A Geometric Approach to Sample Compression
- Benjamin Rubinstein ,
- J. Hyam Rubinstein
Journal of Machine Learning Research | , Vol 13: pp. 1221-1261
The Sample Compression Conjecture of Littlestone & Warmuth has remained unsolved for a quarter century. While maximum classes (concept classes meeting Sauer’s Lemma with equality) can be compressed, the compression of general concept classes reduces to compressing maximal classes (classes that cannot be expanded without increasing VC dimension). Two promising ways forward are: embedding maximal classes into maximum classes with at most a polynomial increase to VC dimension, and compression via operating on geometric representations. This paper presents positive results on the latter approach and a first negative result on the former, through a systematic investigation of finite maximum classes. Simple arrangements of hyperplanes in hyperbolic space are shown to represent maximum classes, generalizing the corresponding Euclidean result. We show that sweeping a generic hyperplane across such arrangements forms an unlabeled compression scheme of size VC dimension and corresponds to a special case of peeling the one-inclusion graph, resolving a recent conjecture of Kuzmin & Warmuth.
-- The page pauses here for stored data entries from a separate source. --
{"compound": "Al4Co5Ti3", "space_group": "Pmm2, no. 25", "method": "DFT (PBEsol)", "density of states within about 0.4 eV of the Fermi energy [states/eV per atom]": 0.725, "spin polarization near the Fermi level [%]": -8.10, "highest spin magnetic moment among all atomic sites [μB]": 0.548}
{"compound": "NiAs-type SnIr", "space_group": "P63/mmc, no. 194", "method": "DFT (PBEsol)", "density of states within about 0.4 eV of the Fermi energy [states/eV per atom]": 0.449}
{"compound": "CrTiZr2S8", "space_group": "P-3m1, no. 164", "method": "r²SCAN+rVV10", "density of states within about 0.4 eV of the Fermi energy [states/eV per atom]": 0.221, "spin polarization near the Fermi level [%]": 55.03, "highest spin magnetic moment among all atomic sites [μB]": 2.894}
{"compound": "Mn2VTiS8", "space_group": "P-1, no. 2", "system": "P-1 chemical order, 67% hetero-pairs", "method": "r²SCAN+rVV10", "density of states within about 0.4 eV of the Fermi energy [states/eV per atom]": 0.272, "spin polarization near the Fermi level [%]": 71.91, "highest spin magnetic moment among all atomic sites [μB]": 3.141}
{"compound": "Pd10Au2SeS", "space_group": "I4/mmm", "system": "-1% uniaxial strain along [001]", "method": "DFT (PBEsol)", "density of states within about 0.4 eV of the Fermi energy [states/eV per atom]": 0.644, "strain energy Es [meV atom⁻¹]": 0.644, "uniaxial stress σ (positive in tension) [GPa]": -1.270}
{"compound": "AgCuTi", "space_group": "P6/mmm, no. 191", "method": "DFT (PBEsol)", "density of states within about 0.4 eV of the Fermi energy [states/eV per atom]": 0.741}
{"compound": "V2TiWS8", "space_group": "Pmm2", "method": "r2SCAN meta-GGA", "density of states within about 0.4 eV of the Fermi energy [states/eV per atom]": 0.345, "spin polarization near the Fermi level [%]": 26.23, "highest spin magnetic moment among all atomic sites [μB]": 0.875}
{"compound": "VNb2ZrN4", "space_group": "P2/m, no. 10", "system": "↑↓↑↓ spin stacking of (010) planes", "method": "DFT (PBEsol)", "density of states within about 0.4 eV of the Fermi energy [states/eV per atom]": 0.554, "highest spin magnetic moment among all atomic sites [μB]": 0.471}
First-principles data

HfZr2Ti2N5 [R-3m] (ε = +2% along [0001], all other strain components zero) was studied in PBEsol, where its density of states within about 0.2 eV of the Fermi level equals 0.365 states/eV per atom, its energy relative to the unstrained cell equals 5.858 meV/atom and its uniaxial stress, positive in tension equals 8.980 GPa.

Simulation summary

Within a dielectric-dependent hybrid+SOC, BaTiO3/Ba0.5Ca0.5Zr0.75Ti0.25O3 on Ba0.5Ca0.5Zr0.75Ti0.25O3(001) (remark: this method failed a lab check: barrier for electrons) is found to have a ΔEc (Ba0.5Ca0.5Zr0.75Ti0.25O3 relative to BaTiO3) of 0.741 eV.

Within HSE06+SOC, In0.625Ga0.375As0.25Sb0.75/In0.5Al0.5As0.25Sb0.75 on In0.375Al0.625Sb(110) (remark: a layer has next to no gap) is found to have a ΔEc (In0.5Al0.5As0.25Sb0.75 relative to In0.625Ga0.375As0.25Sb0.75) of 0.499 eV, a ΔEv (In0.625Ga0.375As0.25Sb0.75 relative to In0.5Al0.5As0.25Sb0.75) of 0.199 eV, a calculated Eg(In0.625Ga0.375As0.25Sb0.75) of 0.044 eV and a calculated Eg(In0.5Al0.5As0.25Sb0.75) of 0.742 eV.

a HgxCd1−xSe (x = 0.1875)/ZnxCd1−xTe (x = 0.8125) heterostructure on a (001) GaSb substrate was studied in HSE06+SOC, where its ΔEc (Zn0.8125Cd0.1875Te relative to Hg0.1875Cd0.8125Se) equals 1.432 eV, its ΔEv (Hg0.1875Cd0.8125Se relative to Zn0.8125Cd0.1875Te) equals -0.675 eV, its calculated Eg(Hg0.1875Cd0.8125Se) equals 1.035 eV and its calculated Eg(Zn0.8125Cd0.1875Te) equals 1.793 eV.

a β-Ga2O3/β-AlInxGa1−xO3 (x = 0.5) heterostructure on a (−201) β-Ga2O3 substrate was studied in a dielectric-dependent hybrid+SOC, where its ΔEc (β-AlIn0.5Ga0.5O3 relative to β-Ga2O3) equals 0.294 eV, its calculated Eg(β-Ga2O3) equals 5.050 eV and its calculated Eg(β-AlIn0.5Ga0.5O3) equals 5.128 eV.

Within HSE06+SOC, an Al0.5625Ga0.4375As0.1875Sb0.8125/Al0.75Ga0.25As0.5Sb0.5 heterostructure on a (001) InP substrate is found to have a ΔEc (Al0.75Ga0.25As0.5Sb0.5 relative to Al0.5625Ga0.4375As0.1875Sb0.8125) of 0.026 eV, a ΔEv (Al0.5625Ga0.4375As0.1875Sb0.8125 relative to Al0.75Ga0.25As0.5Sb0.5) of 0.398 eV, a calculated Eg(Al0.5625Ga0.4375As0.1875Sb0.8125) of 1.133 eV and a calculated Eg(Al0.75Ga0.25As0.5Sb0.5) of 1.557 eV.

In0.75Al0.25As/InAs0.875P0.125 on InAs0.875P0.125(001) was studied in HSE06+SOC, where its ΔEc (InAs0.875P0.125 relative to In0.75Al0.25As) equals -0.261 eV, its ΔEv (In0.75Al0.25As relative to InAs0.875P0.125) equals -0.040 eV, its calculated Eg(In0.75Al0.25As) equals 0.719 eV and its calculated Eg(InAs0.875P0.125) equals 0.418 eV.

Within a dielectric-dependent hybrid+SOC, a KNbO3/AgTaO3 heterostructure on a (001) AgTaO3 substrate (remark: this method failed a lab check: barrier for electrons) is found to have a ΔEc (AgTaO3 relative to KNbO3) of 0.858 eV.

Within HSE06+SOC, an InxAl1−xP (x = 0.0625)/GaAs1−xPx (x = 0.875) heterostructure on a (001) In0.0625Al0.9375P substrate is found to have a ΔEc (GaAs0.125P0.875 relative to In0.0625Al0.9375P) of 0.495 eV, a ΔEv (In0.0625Al0.9375P relative to GaAs0.125P0.875) of -0.642 eV, a calculated Eg(In0.0625Al0.9375P) of 2.228 eV and a calculated Eg(GaAs0.125P0.875) of 2.081 eV.

Al0.5Ga0.5As/AlAs on GaAs(001) was studied in HSE06+SOC, where its ΔEc (AlAs relative to Al0.5Ga0.5As) equals -0.280 eV, its ΔEv (Al0.5Ga0.5As relative to AlAs) equals 0.296 eV, its calculated Eg(Al0.5Ga0.5As) equals 1.956 eV and its calculated Eg(AlAs) equals 1.971 eV.

an InAs1−xSbx (x = 0.4375)/AlSb heterostructure on a (001) InAs0.5625Sb0.4375 substrate was studied in HSE06+SOC (remark: a layer has next to no gap), where its ΔEc (AlSb relative to InAs0.5625Sb0.4375) equals 1.178 eV, its ΔEv (InAs0.5625Sb0.4375 relative to AlSb) equals 0.117 eV, its calculated Eg(InAs0.5625Sb0.4375) equals 0.028 eV and its calculated Eg(AlSb) equals 1.323 eV.

Within HSE06+SOC, a ZnSe1−xTex (x = 0.625)/CdS0.6875Se0.25Te0.0625 heterostructure on a (001) InP substrate is found to have a ΔEc (CdS0.6875Se0.25Te0.0625 relative to ZnSe0.375Te0.625) of -1.025 eV, a ΔEv (ZnSe0.375Te0.625 relative to CdS0.6875Se0.25Te0.0625) of 0.786 eV, a calculated Eg(ZnSe0.375Te0.625) of 1.857 eV and a calculated Eg(CdS0.6875Se0.25Te0.0625) of 1.617 eV.

a PbSnxTi1−xO3 (x = 0.5)/LaGaO3 heterostructure on a (001) LaGaO3 substrate was studied in a dielectric-dependent hybrid+SOC (remark: this method failed a lab check: barrier for electrons), where its ΔEc (LaGaO3 relative to PbSn0.5Ti0.5O3) equals 1.773 eV.

Within a dielectric-dependent hybrid+SOC, a PbTiO3/CaHfxSn1−xO3 (x = 0.25) heterostructure on a (001) SrTiO3 substrate (remark: this method failed a lab check: barrier for electrons) is found to have a ΔEc (CaHf0.25Sn0.75O3 relative to PbTiO3) of 1.674 eV.

Within a dielectric-dependent hybrid+SOC, β-Al1.5Ga0.5O3/β-Al0.75Ga1.25O3 on β-Al1.5Ga0.5O3(−201) is found to have a ΔEc (β-Al0.75Ga1.25O3 relative to β-Al1.5Ga0.5O3) of -0.693 eV, a calculated Eg(β-Al1.5Ga0.5O3) of 7.043 eV and a calculated Eg(β-Al0.75Ga1.25O3) of 6.102 eV.

Within HSE06+SOC, an InP/In0.8125Al0.1875As0.5P0.5 heterostructure on a (001) InP substrate is found to have a ΔEc (In0.8125Al0.1875As0.5P0.5 relative to InP) of 0.024 eV, a ΔEv (InP relative to In0.8125Al0.1875As0.5P0.5) of -0.163 eV, a calculated Eg(InP) of 1.384 eV and a calculated Eg(In0.8125Al0.1875As0.5P0.5) of 1.245 eV.

Within HSE06+SOC, an InxAl1−xP (x = 0.75)/InxAl1−xAs (x = 0.5) heterostructure on a (001) InP substrate is found to have a ΔEc (In0.5Al0.5As relative to In0.75Al0.25P) of -0.103 eV, a ΔEv (In0.75Al0.25P relative to In0.5Al0.5As) of -0.226 eV, a calculated Eg(In0.75Al0.25P) of 1.759 eV and a calculated Eg(In0.5Al0.5As) of 1.429 eV.

GaAs0.25P0.5Sb0.25/In0.5Al0.3125Ga0.1875P on GaAs(001) was studied in HSE06+SOC, where its ΔEc (In0.5Al0.3125Ga0.1875P relative to GaAs0.25P0.5Sb0.25) equals -0.068 eV, its ΔEv (GaAs0.25P0.5Sb0.25 relative to In0.5Al0.3125Ga0.1875P) equals 0.763 eV, its calculated Eg(GaAs0.25P0.5Sb0.25) equals 1.504 eV and its calculated Eg(In0.5Al0.3125Ga0.1875P) equals 2.198 eV.

Within HSE06+SOC, In0.0625Ga0.9375As0.8125Sb0.1875/GaAs0.1875Sb0.8125 on InP(001) is found to have a ΔEc (GaAs0.1875Sb0.8125 relative to In0.0625Ga0.9375As0.8125Sb0.1875) of 0.475 eV, a ΔEv (In0.0625Ga0.9375As0.8125Sb0.1875 relative to GaAs0.1875Sb0.8125) of -0.410 eV, a calculated Eg(In0.0625Ga0.9375As0.8125Sb0.1875) of 0.565 eV and a calculated Eg(GaAs0.1875Sb0.8125) of 0.630 eV.

Si0.65625Ge0.34375/Si0.8125Ge0.1875 on Si(001) was studied in HSE06+SOC, where its ΔEc (Si0.8125Ge0.1875 relative to Si0.65625Ge0.34375) equals -0.057 eV, its ΔEv (Si0.65625Ge0.34375 relative to Si0.8125Ge0.1875) equals 0.162 eV, its calculated Eg(Si0.65625Ge0.34375) equals 0.875 eV and its calculated Eg(Si0.8125Ge0.1875) equals 0.980 eV.

a GaAs1−xSbx (x = 0.6875)/InxAl1−xAs (x = 0.4375) heterostructure on a (001) InP substrate was studied in HSE06+SOC, where its ΔEc (In0.4375Al0.5625As relative to GaAs0.3125Sb0.6875) equals -0.013 eV, its ΔEv (GaAs0.3125Sb0.6875 relative to In0.4375Al0.5625As) equals 0.889 eV, its calculated Eg(GaAs0.3125Sb0.6875) equals 0.652 eV and its calculated Eg(In0.4375Al0.5625As) equals 1.528 eV.

an InxGa1−xSb (x = 0.375)/GaSb heterostructure on a (001) GaSb substrate was studied in HSE06+SOC, where its ΔEc (GaSb relative to In0.375Ga0.625Sb) equals 0.132 eV, its ΔEv (In0.375Ga0.625Sb relative to GaSb) equals 0.128 eV, its calculated Eg(In0.375Ga0.625Sb) equals 0.329 eV and its calculated Eg(GaSb) equals 0.589 eV.

Within HSE06+SOC, a GaP/GaAs1−xPx (x = 0.375) heterostructure on a (001) GaP substrate is found to have a ΔEc (GaAs0.625P0.375 relative to GaP) of -0.016 eV, a ΔEv (GaP relative to GaAs0.625P0.375) of -0.484 eV, a calculated Eg(GaP) of 2.218 eV and a calculated Eg(GaAs0.625P0.375) of 1.718 eV.

a Ge/Si1−xGex (x = 0.28125) heterostructure on a (001) Si0.25Ge0.75 substrate was studied in HSE06+SOC, where its ΔEc (Si0.71875Ge0.28125 relative to Ge) equals -0.499 eV, its ΔEv (Ge relative to Si0.71875Ge0.28125) equals 0.520 eV, its calculated Eg(Ge) equals 0.704 eV and its calculated Eg(Si0.71875Ge0.28125) equals 0.725 eV.

Within HSE06+SOC, an In0.25Al0.125Ga0.625As/Al0.5Ga0.5As0.9375P0.0625 heterostructure on a (001) GaAs substrate is found to have a ΔEc (Al0.5Ga0.5As0.9375P0.0625 relative to In0.25Al0.125Ga0.625As) of 0.454 eV, a ΔEv (In0.25Al0.125Ga0.625As relative to Al0.5Ga0.5As0.9375P0.0625) of 0.342 eV, a calculated Eg(In0.25Al0.125Ga0.625As) of 1.155 eV and a calculated Eg(Al0.5Ga0.5As0.9375P0.0625) of 1.951 eV.

Hg0.625Mg0.375Se0.875Te0.125/Cd0.1875Mg0.8125Se0.75Te0.25 on Zn0.875Mg0.125Te(001) was studied in HSE06+SOC, where its ΔEc (Cd0.1875Mg0.8125Se0.75Te0.25 relative to Hg0.625Mg0.375Se0.875Te0.125) equals 1.298 eV, its ΔEv (Hg0.625Mg0.375Se0.875Te0.125 relative to Cd0.1875Mg0.8125Se0.75Te0.25) equals 0.433 eV, its calculated Eg(Hg0.625Mg0.375Se0.875Te0.125) equals 0.807 eV and its calculated Eg(Cd0.1875Mg0.8125Se0.75Te0.25) equals 2.538 eV.

a MgS1−xSex (x = 0.125)/AlxGa1−xAs (x = 0.25) heterostructure on a (110) Al0.25Ga0.75As substrate was studied in HSE06+SOC (remark: this method failed a lab check: barrier for electrons), where its ΔEc (Al0.25Ga0.75As relative to MgS0.875Se0.125) equals -0.205 eV.

a β-AlInxGa1−xO3 (x = 0.25)/β-(AlxGa1−x)2O3 (x = 0.375) heterostructure on a (001) β-Al0.75Ga1.25O3 substrate was studied in a dielectric-dependent hybrid+SOC, where its ΔEc (β-Al0.75Ga1.25O3 relative to β-AlIn0.25Ga0.75O3) equals 0.171 eV, its calculated Eg(β-AlIn0.25Ga0.75O3) equals 5.818 eV and its calculated Eg(β-Al0.75Ga1.25O3) equals 5.937 eV.

Within a dielectric-dependent hybrid+SOC, a β-(InxGa1−x)2O3 (x = 0.125)/β-(AlxGa1−x)2O3 (x = 0.125) heterostructure on a (010) β-Ga2O3 substrate is found to have a ΔEc (β-Al0.25Ga1.75O3 relative to β-In0.25Ga1.75O3) of 0.458 eV, a calculated Eg(β-In0.25Ga1.75O3) of 4.846 eV and a calculated Eg(β-Al0.25Ga1.75O3) of 5.240 eV.

Within a dielectric-dependent hybrid+SOC, BiScO3/PbZr0.25Sn0.75O3 on KTaO3(001) (remark: this method failed a lab check: barrier for electrons) is found to have a ΔEc (PbZr0.25Sn0.75O3 relative to BiScO3) of -0.550 eV.

Within a dielectric-dependent hybrid+SOC, a KTaO3/PbHfxSn1−xO3 (x = 0.5) heterostructure on a (001) BiInO3 substrate (remark: this method failed a lab check: barrier for electrons) is found to have a ΔEc (PbHf0.5Sn0.5O3 relative to KTaO3) of 0.544 eV.

Within HSE06+SOC, a Ge/Si0.3125Ge0.59375Sn0.09375 heterostructure on a (001) Ge substrate is found to have a ΔEc (Si0.3125Ge0.59375Sn0.09375 relative to Ge) of 0.011 eV, a ΔEv (Ge relative to Si0.3125Ge0.59375Sn0.09375) of 0.111 eV, a calculated Eg(Ge) of 0.716 eV and a calculated Eg(Si0.3125Ge0.59375Sn0.09375) of 0.838 eV.

In0.125Al0.3125Ga0.5625Sb/Al0.3125Ga0.6875Sb on Al0.3125Ga0.6875Sb(001) was studied in HSE06+SOC, where its ΔEc (Al0.3125Ga0.6875Sb relative to In0.125Al0.3125Ga0.5625Sb) equals 0.009 eV, its ΔEv (In0.125Al0.3125Ga0.5625Sb relative to Al0.3125Ga0.6875Sb) equals 0.051 eV, its calculated Eg(In0.125Al0.3125Ga0.5625Sb) equals 0.903 eV and its calculated Eg(Al0.3125Ga0.6875Sb) equals 0.963 eV.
Computed values

With r²SCAN+rVV10, we obtain for SiMe3(NMe2) adsorbed on bare hexagonal La2O3(0001) (coverage 0.83 per nm², intact) a minimum N-La distance between adsorbate N and surface La of 2.90 angstrom, a largest adsorption-induced change in Si-N bond length of 0.045 angstrom, a largest adsorption-induced change in C-N bond length of 0.023 angstrom and a largest adsorption-induced change in Si-C bond length of -0.012 angstrom.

A bijection between finite maximum classes and certain arrangements of piecewise-linear (PL) hyperplanes in either a ball or Euclidean space is established. Finally we show that d-maximum classes corresponding to PL-hyperplane arrangements in ℝd have cubical complexes homeomorphic to a d-ball, or equivalently complexes that are manifolds with boundary. A main result is that PL arrangements can be swept by a moving hyperplane to unlabeled d-compress any finite maximum class, forming a peeling scheme as conjectured by Kuzmin & Warmuth. A corollary is that some d-maximal classes cannot be embedded into any maximum class of VC-dimension d+k, for any constant k. The construction of the PL sweeping involves Pachner moves on the one-inclusion graph, corresponding to moves of a hyperplane across the intersection of d other hyperplanes. This extends the well known Pachner moves for triangulations to cubical complexes.